ARadio 4 documentary entitled A Life’s Work reports that undertakers blame Eastenders and other sensationalist soaps for a rise in fisticuffs at funerals. They claim that writers’ predilections for internecine arguments, coffins crashing to the floor and characters leaping into graves while wailing, “Me old muuum!” have an impact on real-life mourners. Graveside brawls are, apparently, now de rigueur.
I wonder about all this. I mean, it’s not as if the funeral in Hamlet is exactly decorous. When emotions run high, relatives abound and booze is overflowing, not all of us can be relied on to behave well. Which is why I chose not to attend my parents’ funerals – too pained to make my misery a spectator sport. “You’ll regret it,” the world and his wife proclaimed. I never have.

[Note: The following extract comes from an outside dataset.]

Calculated properties

PdLaAs (space group P63/mmc, no. 194), (11-20) surface plane, slab thickness = 6.5 Å | r²SCAN | avg. NN distance rNN: 2.689 Å | slab thickness between the outermost nuclei: 4.667 Å | minimum distance between any two atoms: 2.485 Å
AlNi4 (space group C2/m, no. 12), Pb-for-Al substitution (Pb_{Al}), site fraction 1/6 | r²SCAN | ΔE_sub: 2.66 eV
CuAgK2Te2 (space group P-6m2, no. 187) | HSE06 | calculated width of the largest electronic gap close to EF: 1.360 eV | calculated E_gap (HOMO-LUMO): 1.360 eV
CoRb2I4 (space group P21/m, no. 11), neutral I self-interstitial (I_{i}), supercell size: 28 atoms | WC | net magnetic moment of the simulation cell (spin only): 11 μ_B | largest single-site spin moment (m_max): 2.324 μ_B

I may be a lifelong atheist, but I am an extremely Protestant sort of atheist – with a phobia of ceremonial exhibitionism, and distaste for the Victorian high camp considered obligatory at funerals as at weddings.
Moreover, as the oldest of five extremely different individuals – with five extremely different relationships with their parents – a no-show felt like the diplomatic response.
Before fixed on my course, there were a couple of savage altercations about what my mother’s funeral should consist of. I didn’t agree with all the decisions made, and removing my presence meant I didn’t have to.
Far more generous to allow those to whom the ceremony meant something to knock themselves out (without big sister actually doing said knocking).
The wisdom of this policy was confirmed by the so-called friends I came to recognise as falling into the category of “funeral groupie”. “So looking forward to seeing you!” they trilled, as if my parents’ deaths were the social events of the season. My desire to punch said individuals, with a Phil Mitchell-style right hook, remains strong.